Kayak manufacturers know that a lot of kayakers will want to customize their kayaks, which often involves drilling.
Therefore, if you’re not sure what drill bit to use on your kayak, the first place to check is the instruction leaflet that should have come with the purchase.
Hopefully, a bit size will be recommended here.
In case the manufacturer hasn’t specified a bit size, simply compare a drill bit that seems like the right size against your chosen screw.
If you can’t see the screw shank and can only see a few of the threads, you should be fine.
Now it’s time for the exciting part: actually drilling the hole!
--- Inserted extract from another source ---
"bader_charge_e": 3.14, "mean_born_charge_e": 6.85, "shift_against_O_pm_per_MV_per_cm": 0.74}, "O": {"coordination": 3.2, "bond_A": 2.127, "bader_charge_e": -1.34, "mean_born_charge_e": -2.69}}, "largest_shear_stress_that_the_held_shape_leaves_GPa": 0.6, "anions'_mean_tetragonal_shift_along_a_b_c_A": [0.29, 0.03, 0.03], "effective_polar_frequency_per_cm": 206, "ions'_part_of_the_permittivity_33": {"linear": 60.9, "between fields of ±1 MV/cm": 62.7}}}, "monoclinic (P2₁/c)": {"mean_static_permittivity": {"r²SCAN+rVV10": 20.3, "r²SCAN": 20.6, "PBEsol": 21.1, "LDA": 19.9, "HSE06": 19.8}, "static_permittivity's_principal_values": {"r²SCAN+rVV10": [16.4, 21.3, 23.1], "r²SCAN": [16.8, 21.6, 23.4], "PBEsol": [17.2, 22.1, 24.1], "LDA": [16.3, 20.8, 22.8], "HSE06": [16.4, 20.5, 22.4]}, "mean_optical_permittivity": {"r²SCAN+rVV10": 4.92, "r²SCAN": 4.88, "PBEsol": 5.34, "LDA": 5.34, "HSE06": 4.53}, "Hill_bulk_and_shear_moduli_GPa": {"r²SCAN+rVV10": [164, 90]}, "gap_eV": {"r²SCAN+rVV10": 2.8, "r²SCAN": 2.78, "PBEsol": 2.41, "LDA": 2.41, "HSE06": 3.9}, "lattice_constants_A": {"r²SCAN+rVV10": [5.281, 5.118, 5.217], "r²SCAN": [5.325, 5.144, 5.21], "PBEsol": [5.288, 5.119, 5.198], "LDA": [5.23, 5.075, 5.168], "HSE06": [5.32, 5.141, 5.182]}, "what_explains_them_in_r²SCAN+rVV10": {"angles_deg": [90.0, 90.0, 99.0], "volume_per_cation_site_A3": 34.82, "density_g_per_cm3": 5.915, "by_element": {"Mg": {"coordination": 6.1, "bond_A": 2.143, "bader_charge_e": 1.78, "mean_born_charge_e": 2.4, "shift_against_O_pm_per_MV_per_cm": 0.7}, "Zr": {"coordination": 6.7, "bond_A": 2.139, "bader_charge_e": 2.68, "mean_born_charge_e": 5.31, "shift_against_O_pm_per_MV_per_cm": 0.58}, "W": {"coordination": 6.3, "bond_A": 1.971, "bader_charge_e": 3.13, "mean_born_charge_e": 6.8, "shift_against_O_pm_per_MV_per_cm": 0.59}, "O": {"coordination": 3.4, "bond_A": 2.132, "bader_charge_e": -1.33, "mean_born_charge_e": -2.63}}, "largest_shear_stress_that_the_held_shape_leaves_GPa": 0.2, "effective_polar_frequency_per_cm": 345, "ions'_part_of_the_permittivity_33": {"linear": 16.3, "between fields of ±1 MV/cm": 16.3}}}}, "changes": {"from": "ZrO2, stress-free", "the polar phase's mean static permittivity": {"r²SCAN+rVV10": 0.8, "r²SCAN": 1.1, "PBEsol": 0.7, "LDA": 0.6, "HSE06": 1.1, "methods_agree_on_the_sign": "yes"}, "the polar phase's e33, in C/m²": {"r²SCAN+rVV10": -0.11, "r²SCAN": -0.24, "PBEsol": -0.07, "LDA": -0.02, "HSE06": -0.26, "methods_agree_on_the_sign": "yes"}, "the polar phase's d33 with its plane clamped, in pm/V": {"r²SCAN+rVV10": -0.4, "r²SCAN": -0.78, "PBEsol": -0.3, "LDA": -0.16, "HSE06": -0.83, "methods_agree_on_the_sign": "yes"}, "the tetragonal phase's mean static permittivity": {"r²SCAN+rVV10": 1.0, "r²SCAN": 0.9, "PBEsol": 0.9, "LDA": 5.0, "HSE06": 5.1, "methods_agree_on_the_sign": "yes"}, "the monoclinic phase's mean static permittivity": {"r²SCAN+rVV10": 0.5, "r²SCAN": 0.5, "PBEsol": 0.5, "LDA": 0.4, "HSE06": 0.6, "methods_agree_on_the_sign": "yes"}}, "r²SCAN+rVV10_structure_of_the_polar_phase": {"cell_A": [[10.53, 0.0, 0.0], [0.0, 10.101, 0.0], [0.0, 0.0, 10.153]], "fractional_positions": {"Mg": "0.9837 0.9963 0.9939", "Zr": "0.9830 0.9907 0.5020; 0.0168 0.7632 0.7542; 0.0136 0.7631 0.2485; 0.9859 0.4917 0.9996; 0.9876 0.4914 0.4977; 0.0168 0.2527 0.7478; 0.0168 0.2525 0.2432; 0.7686 0.9892 0.7544; 0.7691 0.9931 0.2482; 0.7406 0.7634 0.0080; 0.7335 0.7606 0.5004; 0.7657 0.4920 0.2488; 0.7343 0.2526 0.0032; 0.7372 0.2568 0.4974; 0.4860 0.9899 0.9996; 0.4840 0.9944 0.5004; 0.5103 0.7597 0.7466; 0.5153 0.7599 0.2506; 0.4838 0.4924 0.0017; 0.4831 0.4950 0.4979; 0.5156 0.2573 0.7523; 0.5141 0.2595 0.2512; 0.2629 0.9898 0.7537; 0.2640 0.9901 0.2484; 0.2322 0.7614 0.0011; 0.2317 0.7583 0.4992; 0.2656 0.4895 0.7507; 0.2634 0.4918 0.2489; 0.2308 0.2542 0.0014; 0.2356 0.2579 0.4986", "W": "0.7681 0.4896 0.7501", "O": "0.8651 0.8462 0.8718; 0.8823 0.8541 0.6249; 0.8657 0.8575 0.3769; 0.8792 0.8523 0.1276; 0.9263 0.5805 0.8079; 0.8094 0.5850 0.5836; 0.9303 0.5935 0.3243; 0.8172 0.5889 0.0676; 0.8543 0.3632 0.8665; 0.8842 0.3605 0.6272; 0.8646 0.3579 0.3736; 0.8850 0.3566 0.1201; 0.9304 0.0920 0.8155; 0.8146 0.0900 0.5712; 0.9327 0.0920 0.3255; 0.8172 0.0925 0.0744; 0.6179 0.8819 0.8749; 0.6334 0.8953 0.6255; 0.6160 0.8935 0.3763; 0.6328 0.8970 0.1258; 0.6893 0.6387 0.8082; 0.5642 0.6630 0.5671; 0.6833 0.6593 0.3211; 0.5701 0.6595 0.0689; 0.6222 0.4012 0.8695; 0.6466 0.4002 0.6321; 0.6149 0.3949 0.3778; 0.6333 0.3930 0.1249; 0.6801 0.1563 0.8240;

Hopefully, this should be a smooth process since you will have marked the spot and made the necessary indentation.
Drill carefully, nonetheless to make sure you don’t accidentally split the plastic or allow your drill bit to slip.
Once you’ve drilled the hole, you can go ahead and set your accessory.
Once the accessory is in place, you can secure the screw, and hopefully, when you’ve done this, your accessory should be held securely in place.
If you have other accessories you need to attach, go ahead and drill more holes and set more accessories with screws as needed.
Make sure to follow all the steps outlined above, especially following up the marker with a punch or nail to ensure the drill doesn’t ‘walk’.
Before you take the kayak out on the water, it’s important to seal the screw holes.
Even though your holes will be above the waterline, water can easily splash up to the level of the holes and this can cause problems if the holes aren’t properly sealed.
It’s true that the holes should largely be sealed by the screws, but it’s still a good idea to apply some silicone bathroom sealer underneath the screw head just to be safe.
You have a few different options when it comes to hardware for your kayak accessories. We prefer to use stainless steel screws for this type of job.
No matter what hardware you use, it should be stainless steel because it’s durable and corrosion-resistant.
However, stainless steel screws that come with washers and locking nuts are by far the best option as long as you have access to the back of the mounting area.
Before you get started here are a few commonly asked questions about drilling into your kayak.
When you drill into a kayak, you’ll end up with plastic shavings.
Your instinct might be to dispose of them, but you should keep them if you can because you can use them to do any repair work that might be necessary later on since they’re the same color as the rest of your kayak.
You could use self-tapping screws (either thread forming or thread cutting) to fix accessories into your kayak, but thread-forming screws can easily deform the material of your kayak and eventually loosen.
Meanwhile, thread-cutting screws have a tendency to strip out the drill holes if you take the fastener out.
Pop rivets are only a good option if you can’t access the back of your mounting area. They get loose over time especially with plastics.
Attaching accessories to your kayak isn’t as difficult as you think. It’s absolutely fine to use a drill as long as you select a drill bit that is compatible with your hardware and drill above the waterline.
Remember to apply some sealant under the screw heads once you’ve fixed your accessories in place to make the holes completely leak-proof.
Depending on the hardware you use, you might need to tighten the screws or bolts over time.